The International Film Festival Rotterdam management emphasizes diversity in its film programming and on building relationships with and between filmmakers and audiences. Rather than red-carpet events, the festival's design is to encourage film makers to mingle with attendees. As a result, the festival claims having "a unique atmosphere" and a "fiercely loyal following" locally and internationally - around 90% of tickets are sold to regular supporters.
The festival is described as having "a serious commitment to film lovers and film making - screenings are shown without 'popcorn breaks', trailers or other commercials. This sense of purpose plays a crucial role in attracting the best directors to the event, allowing it to forge a reputation for diversity, discovery and innovation."
The first festival — then called 'Film International' — was organized in June 1972 under the leadership of Huub Bals. IFFR's logo is a tiger, loosely based on the M.G.M. lion. From the beginning, the festival has profiled itself as a promoter of alternative, innovative and non-commercial films, with an emphasis on the Far East and developing countries. Around 1983, the festival founded CineMart to serve as a "regular film market, " and later modified the business model to serve instead as a "co-production market", which helps a selected number of film producers connect with possible co-producers and funders for their film projects.
The non-competitive character of the festival changed in 1995, when the were introduced—three yearly prizes for young filmmakers making their first or second film. The next year, Simon Field, formerly Cinema Director at the London Institute of Contemporary Arts, became director of the festival. In 2004 Sandra den Hamer took over as director of the festival, and from 2007 to 2015 the director was Ruger Wolfson. Since August 2015 the leadership is in the hands of film producer Bero Beyer. Despite financial difficulties in the mid-1980s, the festival has grown steadily, reaching more than 300, 000 visitors in 2015.

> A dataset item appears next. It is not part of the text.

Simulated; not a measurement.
{"formula": "Tm2ZnS4", "space_group": "Pnma", "property": "relaxed structure and ground state", "method": {"name": "LAK", "program": "VASP 6.6.1", "in_general": "The crystal is relaxed with density functional theory in VASP, a plane-wave PAW code, using LAK, a meta-GGA functional, with spin. DFT starts from a learned potential's guess (PET-MAD or PET-OMat) where that lies near the starting structure, and from the starting structure too where the guess goes far. A few collinear magnetic orders are tried wherever a moment survives, and the relaxation keeps the starting symmetry unless such an order lowers it. All this is at 0 K, for perfectly ordered crystals, without zero-point energy, spin–orbit coupling, a Hubbard U or long-range dispersion forces. VASP gives the energies, forces and stresses, and our own optimiser moves the atoms and the cell, with the stress corrected for the finite cutoff.", "caveats": ["Tm's empty 4f level may really lie below the conduction band, and narrow the gap.", "Holding 4f in the core can leave false steps in formation energy against La and Lu, which keep it in the valence. We haven't measured them in LAK. A frozen 4f shell overstates the lanthanides' contraction. In our r²SCAN tests against measured cells, insulators' volumes were typically 2% too large with Pr or Nd and 1 to 2% too small with Dy to Tm, against 0.5% too large with Y, La or Lu.", "Our PAW files hold the 4f electrons of Tm in the core, as those of a trivalent ion, so its 4f moments and levels are left out unless a method treats that shell by name."]}, "notes": ["Tm is calculated as trivalent, with its 4f electrons held in the core, so their moment and levels are left out.", "Holding 4f in the core can leave false steps in formation energy against La and Lu, which keep it in the valence. We haven't measured them in LAK. A frozen 4f shell overstates the lanthanides' contraction. In our r²SCAN tests against measured cells, insulators' volumes were typically 2% too large with Pr or Nd and 1 to 2% too small with Dy to Tm, against 0.5% too large with Y, La or Lu. Tm's empty 4f level may really lie below the conduction band, and narrow the gap."], "values": {"volume_Å3_per_atom": 23.64, "density_g_per_cm3": 5.33, "formation_energy_eV_per_atom": -1.997, "band_gap_eV": 3.07, "least_direct_gap_eV": 3.07, "magnetic_order_without_4f_moments": "none"}, "structure": {"cell": {"a": 13.417, "b": 7.809, "c": 6.318}, "sites": [["Tm", "4a", 0, 0, 0], ["Tm", "4c", 0.2331, 0.25, 0.4948], ["Zn", "4c", 0.4077, 0.25, 0.9139], ["S", "4c", 0.0702, 0.25, 0.7441], ["S", "4c", 0.4096, 0.25, 0.2782], ["S", "8d", 0.168, 0.5124, 0.2429]], "relaxed_in": "LAK", "starting_structure": "a measured one from the Crystallography Open Database", "before_relaxation": {"space_group": "Pnma", "cell": {"a": 13.308, "b": 7.769, "c": 6.285}, "sites": [["Tm", "4a", 0, 0, 0], ["Tm", "4c", 0.2335, 0.25, 0.4944], ["Zn", "4c", 0.4074, 0.25, 0.9141], ["S", "4c", 0.0703, 0.25, 0.745], ["S", "4c", 0.41, 0.25, 0.279], ["S", "8d", 0.1682, 0.5129, 0.2421]]}}, "measured": ["Measured at an unlisted temperature: a = 13.308 Å, b = 7.769 Å and c = 6.285 Å (Lemoine et al., Acta Crystallographica C, 1990; COD 9007748). The relaxed volume is 1.9% larger. In the measured cell, the relaxed fractional coordinates put every atom within 0.01 Å of its measured place."], "notes_on_the_results": {"notes": ["Relaxed Tm₂ZnS₄: space group Pnma, 28 atoms in the primitive cell, 23.64 Å³ per atom, 5.33 g/cm³", "Neighbours: Tm1 has 6 S (2 at 2.69, 2 at 2.70 and 2 at 2.73 Å) [TmS₆ octahedron, angles 84 to 96°]. Tm2 has 6 S at 2.69 to 2.77 Å [TmS₆ octahedron, angles 82 to 97°]. Zn has 4 S (1 at 2.30, 2 at 2.38 and 1 at 2.40 Å) [ZnS₄ tetrahedron, angles 102 to 117°]. S1 has 1 Zn at 2.40 Å and 3 Tm (1 at 2.69 and 2 at 2.70 Å). S2 has 1 Zn at 2.30 Å and 3 Tm (2 at 2.69 and 1 at 2.73 Å). S3 has 1 Zn at 2.38 Å and 3 Tm (1 at 2.73, 1 at 2.74 and 1 at 2.77 Å). The shortest Tm–Zn distance is 3.49 Å and Tm–Tm 3.90 Å.", "Formation energy: −1.997 eV per atom, from hcp Tm (space group P6_3/mmc, with weak ferromagnetic 5d moments in LAK), hcp Zn (space group P6_3/mmc) and orthorhombic S₈ (space group Fddd).", "Magnetism: no moments survive from a start with parallel spins. Tm's 4f moment is left out, since its 4f electrons are held in the core.", "Band gap (LAK): 3.07 eV, direct, at Γ."]}, "run_times": {"this_calculation": ["The learned potential PET-OMat, first guess at the structure, which DFT may not use (28 atoms): 7 s on 4 vCPUs (Intel Xeon).", "VASP, LAK single point (28 atoms, 8 k-points, spin-polarised, light settings): 10 min on 4 vCPUs (AMD EPYC).", "VASP, LAK single point (28 atoms, 36 k-points): 4.6 min on 16 vCPUs (AMD EPYC).", "The learned potential PET-OMat, finite-difference Hessian to precondition DFT's relaxation (28 atoms): 9 s on 4 vCPUs (Intel Xeon).", "VASP, LAK relaxation (28 atoms, 8 k-points, 10 steps): 18 min on 16 vCPUs (AMD EPYC).", "VASP, LAK single point with band energies (28 atoms, 18 k-points, bands at 40 k-points): 21 min on 16 vCPUs (Intel Xeon).", "Together these used 12 vCPU-hours."]}}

The Pathé cinema at Schouwburgplein
The Pathé cinema at Schouwburgplein is one of the biggest cinemas in the country and boasts the largest screen in the Netherlands. The modern edifice – located between the Schouwburg and De Doelen – is dramatically lit by night, dominating the square.
Cinerama is a magnificent old cinema with 7 theaters and more than 1000 seats. You can wait for your film at the well-stocked reading table or enjoy a nice drink in the comfortable lounge.
Worm is the main venue for the Starting from Scratch activities with film screenings, performances, installations, the Metamkine workshop, the Scratching from Start party and meeting point for activities in the lab of WORM.filmwerkplaats
Old Luxor Theater
The Old Luxor Theater dates back to 1917 and is a “Grand Dame” amongst Rotterdam theaters. It has been thoroughly renovated multiple times, but retains an atmosphere that lends a special touch to the cinematic experience.
The Rotterdamse Schouwburg is located in the heart of Rotterdam, on the famous Schouwburgplein. It is one of the main performing arts centers of the city, offering a wide range of critically acclaimed dance, opera and theatrical performances.
Lantaren Venster is the only screening location at the other side of the Maas river, making it the most remote of all screening locations. Like Pathé and Cinerama, it has 7 theaters. Lantaren Venster is used as a performance arts location and well known for their non-mainstream and art house programming of movies.
Hivos Tiger Award winners
The Tiger Award has had various sponsors over the years. In the years leading up to and including 2010 it was sponsored by the VPRO. In 2011 the award was presented by the Prins Bernhard Cultuurfonds and since 2012 by Hivos.